Oh, sorry. I was rude.
> In short, I think to call ReplicationSlotsComputeRequiredLSN() right before
> slotsMinReqLSN assignment in CreateCheckPoint in 17 and earlier versions. At
> this moment, we already have a new redo lsn. I consider, that the WAL
> reservation happens when we assign restart_lsn to a slot. Taking into account
> this consideration, I distinguish two cases - WAL reservation happens before or
> after new redo ptr assignment. If we reserve the WAL after new redo ptr, it will
> protect the slot's reservation, as you've mentioned. The problem appears, when
> we reserve the WAL before a new redo ptr, but the update of
> XLogCtl->replicationSlotMinLSN was not yet hapenned. When we assign
> slotsMinReqLSN, we use XLogCtl->replicationSlotMinLSN. The call of
> ReplicationSlotsComputeRequiredLSN before slotsMinReqLSN assignment can
> help.
> It will be guaranteed, that those slots with WAL reservation before a new redo
> ptr will be protected by slotsMinReqLSN, but slots with wal reservation after
> a new redo ptr will be protected by the redo ptr. I think it is about the same
> as you proposed.
Per my understanding, this happened because there is a lag that restart_lsn of
the slot is set, and it is protected by the system. Your idea is to ensure the
restart_lsn is protected by the system before obtaining on-memory LSN, right?

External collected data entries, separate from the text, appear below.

Relaxed structures from a DFT study of the reaction B2H6(g) → BH3* + BH3(g) (dissociative adsorption) at the two atoms of one dimer (bare Si and bare Si) on otherwise Cl-covered Si(001)-2×1

They can include metastable forms and reference structures, such as a clean host or a free molecule. Learned potentials proposed many of the starting structures, and made any amorphous part.

A slab (BCl14H35Si112), relaxed in r2SCAN+rVV10 with the first 64 atoms held:
162
Lattice="15.3748 0 0 0 15.3748 0 0 0 27.5" pbc="T T F"
H 1.922 0.789 6
H 5.766 0.789 6
H 9.609 0.789 6
H 13.453 0.789 6
H 1.922 3.055 6
H 5.766 3.055 6
H 9.609 3.055 6
H 13.453 3.055 6
H 1.922 4.633 6
H 5.766 4.633 6
H 9.609 4.633 6
H 13.453 4.633 6
H 1.922 6.899 6
H 5.766 6.899 6
H 9.609 6.899 6
H 13.453 6.899 6
H 1.922 8.476 6
H 5.766 8.476 6
H 9.609 8.476 6
H 13.453 8.476 6
H 1.922 10.742 6
H 5.766 10.742 6
H 9.609 10.742 6
H 13.453 10.742 6
H 1.922 12.32 6
H 5.766 12.32 6
H 9.609 12.32 6
H 13.453 12.32 6
H 1.922 14.586 6
H 5.766 14.586 6
H 9.609 14.586 6
H 13.453 14.586 6
Si 1.922 1.922 6.968
Si 5.766 1.922 6.968
Si 9.609 1.922 6.968
Si 13.453 1.922 6.968
Si 1.922 5.766 6.968
Si 5.766 5.766 6.968
Si 9.609 5.766 6.968
Si 13.453 5.766 6.968
Si 1.922 9.609 6.968
Si 5.766 9.609 6.968
Si 9.609 9.609 6.968
Si 13.453 9.609 6.968
Si 1.922 13.453 6.968
Si 5.766 13.453 6.968
Si 9.609 13.453 6.968
Si 13.453 13.453 6.968
Si 0 1.922 8.327
Si 3.844 1.922 8.327
Si 7.687 1.922 8.327
Si 11.531 1.922 8.327
Si 0 5.766 8.327
Si 3.844 5.766 8.327
Si 7.687 5.766 8.327
Si 11.531 5.766 8.327
Si 0 9.609 8.327
Si 3.844 9.609 8.327
Si 7.687 9.609 8.327
Si 11.531 9.609 8.327
Si 0 13.453 8.327
Si 3.844 13.453 8.327
Si 7.687 13.453 8.327
Si 11.531 13.453 8.327
Si 3.876 0 9.685
Si 7.659 0 9.686
Si 11.56 0 9.686
Si 15.344 0 9.684
Si 3.874 3.844 9.684
Si 7.652 3.84 9.677
Si 11.566 3.84 9.678
Si 15.341 3.844 9.686
Si 3.877 7.687 9.687
Si 7.666 7.687 9.689
Si 11.557 7.687 9.689
Si 15.34 7.687 9.687
Si 3.874 11.531 9.684
Si 7.652 11.534 9.677
Si 11.566 11.534 9.678
Si 15.341 11.53 9.686
Si 9.609 3.83 10.94
Si 9.609 11.545 10.94
Si 1.922 0 10.964
Si 9.609 0 10.972
Si 1.921 3.843 10.964
Si 1.921 7.687 10.963
Si 9.612 7.687 10.985
Si 1.921 11.531 10.964
Si 5.769 0 11.121
Si 13.452 0 11.119
Si 5.767 3.843 11.118
Si 13.45 3.847 11.123
Si 5.773 7.687 11.121
Si 13.448 7.687 11.126
Si 5.766 11.532 11.118
Si 13.449 11.528 11.123
Si 1.922 1.922 12.286
Si 9.61 1.927 12.287
Si 9.622 5.733 12.273
Si 1.92 5.766 12.285
Si 1.92 9.609 12.285
Si 9.622 9.642 12.273
Si 9.61 13.448 12.287
Si 1.922 13.453 12.286
Si 5.768 1.923 12.519
Si 13.453 1.922 12.516
Si 5.769 5.764 12.519
Si 13.44 5.766 12.528
Si 5.769 9.611 12.519
Si 13.44 9.609 12.528
Si 5.768 13.452 12.519
Si 13.453 13.452 12.516
Si 0.093 1.922 13.767
Si 3.751 1.921 13.767
Si 7.783 1.923 13.773
Si 11.44 1.923 13.769
Si 7.795 5.72 13.758
Si 0.091 5.766 13.767
Si 3.75 5.765 13.766
Si 11.42 5.762 13.782
Si 0.09 9.608 13.767
Si 3.75 9.61 13.766
Si 11.42 9.612 13.782
Si 7.794 9.655 13.758
Si 0.093 13.452 13.767
Si 3.751 13.453 13.767
Si 7.783 13.451 13.773
Si 11.439 13.451 13.769
Si 8.537 7.687 14.771
Si 0.712 0 14.981
Si 3.132 0 14.981
Si 8.403 0 14.979
Si 10.821 0 14.977
Si 0.713 3.844 14.98
Si 3.131 3.843 14.979
Si 8.417 3.83 15.005
Si 10.834 3.838 14.998
Si 0.711 7.687 14.981
Si 3.134 7.687 14.979
Si 10.888 7.687 15.01
Si 0.713 11.53 14.98
Si 3.131 11.531 14.979
Si 8.416 11.545 15.005
Si 10.833 11.536 14.998
H 8.332 7.685 16.353
B 9.741 7.696 16.689
Cl 0.009 -0.001 16.916
Cl 3.837 0 16.915
Cl 7.702 0 16.916
Cl 11.522 0 16.914
Cl 0.016 3.842 16.917
Cl 3.833 3.843 16.915
Cl 7.691 3.878 16.933
Cl 11.552 3.852 16.929
Cl 3.877 7.688 16.904
Cl 15.354 7.687 16.908
Cl 0.016 11.531 16.918
Cl 3.833 11.531 16.915
Cl 7.689 11.499 16.932
Cl 11.553 11.525 16.928
H 9.724 6.658 17.282
H 9.72 8.748 17.258

A slab (BCl14H35Si112), relaxed in r2SCAN+rVV10 with the first 64 atoms held:
162
Lattice="15.3748 0 0 0 15.3748 0 0 0 27.5" pbc="T T F"
H 1.922 0.789 6
H 5.766 0.789 6
H 9.609 0.789 6
H 13.453 0.789 6
H 1.922 3.055 6
H 5.766 3.055 6
H 9.609 3.055 6
H 13.453 3.055 6
H 1.922 4.633 6
H 5.766 4.633 6
H 9.609 4.633 6
H 13.453 4.633 6
H 1.922 6.899 6
H 5.766 6.899 6
H 9.609 6.899 6
H 13.453 6.899 6
H 1.922 8.476 6
H 5.766 8.476 6
H 9.609 8.476 6
H 13.453 8.476 6
H 1.922 10.742 6
H 5.766 10.742 6
H 9.609 10.742 6
H 13.453 10.742 6
H 1.922 12.32 6
H 5.766 12.32 6
H 9.609 12.32 6
H 13.453 12.32 6
H 1.922 14.586 6
H 5.766 14.586 6
H 9.609 14.586 6
H 13.453 14.586 6
Si 1.922 1.922 6.968
Si 5.766 1.922 6.968
Si 9.609 1.922 6.968
Si 13.453 1.922 6.968
Si 1.922 5.766 6.968
Si 5.766 5.766 6.968
Si 9.609 5.766 6.968
Si 13.453 5.766 6.968
Si 1.922 9.609 6.968
Si 5.766 9.609 6.968
Si 9.609 9.609 6.968
Si 13.453 9.609 6.968
Si 1.922 13.453 6.968
Si 5.766 13.453 6.968
Si 9.609 13.453 6.968
Si 13.453 13.453 6.968
Si 0 1.922 8.327
Si 3.844 1.922 8.327
Si 7.687 1.922 8.327
Si 11.531 1.922 8.327
Si 0 5.766 8.327
Si 3.844 5.766 8.327
Si 7.687 5.766 8.327
Si 11.531 5.766 8.327
Si 0 9.609 8.327
Si 3.844 9.609 8.327
Si 7.687 9.609 8.327
Si 11.531 9.609 8.327
Si 0 13.453 8.327
Si 3.844 13.453 8.327
Si 7.687 13.453 8.327
Si 11.531 13.453 8.327
Si 3.875 0 9.684
Si 7.659 0 9.686
Si 11.559 0.001 9.685
Si 15.342 0 9.685
Si 3.878 3.845 9.684
Si 7.653 3.84 9.678
Si 11.566 3.841 9.676
Si 15.345 3.844 9.684
Si 3.877 7.687 9.687
Si 7.66 7.687 9.69
Si 11.552 7.687 9.689
Si 15.341 7.688 9.687
Si 3.878 11.53 9.685
Si 7.653 11.534 9.678
Si 11.566 11.535 9.677
Si 15.345 11.531 9.685
Si 9.61 3.829 10.939
Si 9.609 11.544 10.94
Si 1.922 0 10.964
Si 9.609 -0.001 10.972
Si 1.924 3.845 10.964
Si 1.922 7.687 10.961
Si 9.606 7.686 10.984
Si 1.923 11.531 10.964
Si 5.766 0 11.119
Si 13.45 0.001 11.12
Si 5.77 3.846 11.122
Si 13.452 3.843 11.118
Si 5.769 7.686 11.127
Si 13.445 7.687 11.121
Si 5.77 11.528 11.123
Si 13.452 11.533 11.118
Si 1.923 1.922 12.284
Si 9.608 1.926 12.287
Si 9.596 5.732 12.271
Si 1.923 5.767 12.285
Si 1.923 9.608 12.285
Si 9.595 9.64 12.271
Si 9.608 13.447 12.286
Si 1.922 13.452 12.286
Si 5.766 1.922 12.515
Si 13.451 1.923 12.518
Si 5.78 5.765 12.529
Si 13.448 5.763 12.518
Si 5.778 9.608 12.529
Si 13.45 9.612 12.517
Si 5.765 13.452 12.515
Si 13.45 13.452 12.517
Si 0.092 1.921 13.764
Si 3.751 1.923 13.766
Si 7.779 1.923 13.769
Si 11.435 1.924 13.772
Si 11.423 5.721 13.757
Si 0.092 5.765 13.765
Si 3.753 5.767 13.766
Si 7.799 5.764 13.781
Si 0.091 9.61 13.763
Si 3.753 9.608 13.767
Si 7.799 9.613 13.782
Si 11.421 9.655 13.755
Si 0.093 13.453 13.765
Si 3.75 13.453 13.766
Si 7.779 13.451 13.769
Si 11.436 13.451 13.77
Si 10.678 7.687 14.77
Si 0.712 0 14.98
Si 3.131 0.001 14.979
Si 8.397 0 14.978
Si 10.816 0 14.978
Si 0.712 3.843 14.978
Si 3.13 3.845 14.979
Si 8.385 3.839 14.995
Si 10.802 3.83 15.004
Si 0.708 7.688 14.978
Si 3.132 7.687 14.983
Si 8.325 7.688 15.014
Si 0.713 11.532 14.977
Si 3.131 11.531 14.979
Si 8.385 11.537 14.998
Si 10.802 11.545 15.002
H 10.886 7.694 16.352
B 9.483 7.66 16.687
Cl 0.01 -0.001 16.916
Cl 3.833 0.004 16.914
Cl 11.518 -0.001 16.913
Cl 0.007 3.841 16.914
Cl 3.826 3.842 16.917
Cl 7.664 3.845 16.924
Cl 11.529 3.873 16.931
Cl 3.855 7.688 16.914
Cl 15.343 7.688 16.903
Cl 0.008 11.532 16.912
Cl 3.83 11.533 16.916
Cl 7.669 11.519 16.93
Cl 11.528 11.49 16.929
Cl 7.699 15.373 16.914
H 9.504 6.591 17.225
H 9.496 8.679 17.311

> These reasonings are applied to physical slots, but it seems to be ok for
> logical slots. One moment, I'm not sure, when we create a logical slot in
> recovery. In this case, GetXLogReplayRecPtr() is used. I'm not sure, that
> redo ptr will protect such slot in CreateRestartPoint.
I considered a reproducer for the logical slot on the standby instance. Similar
with the physical one, the injection point while reserving the WAL is used, and
it would be discarded by the restartpoint command.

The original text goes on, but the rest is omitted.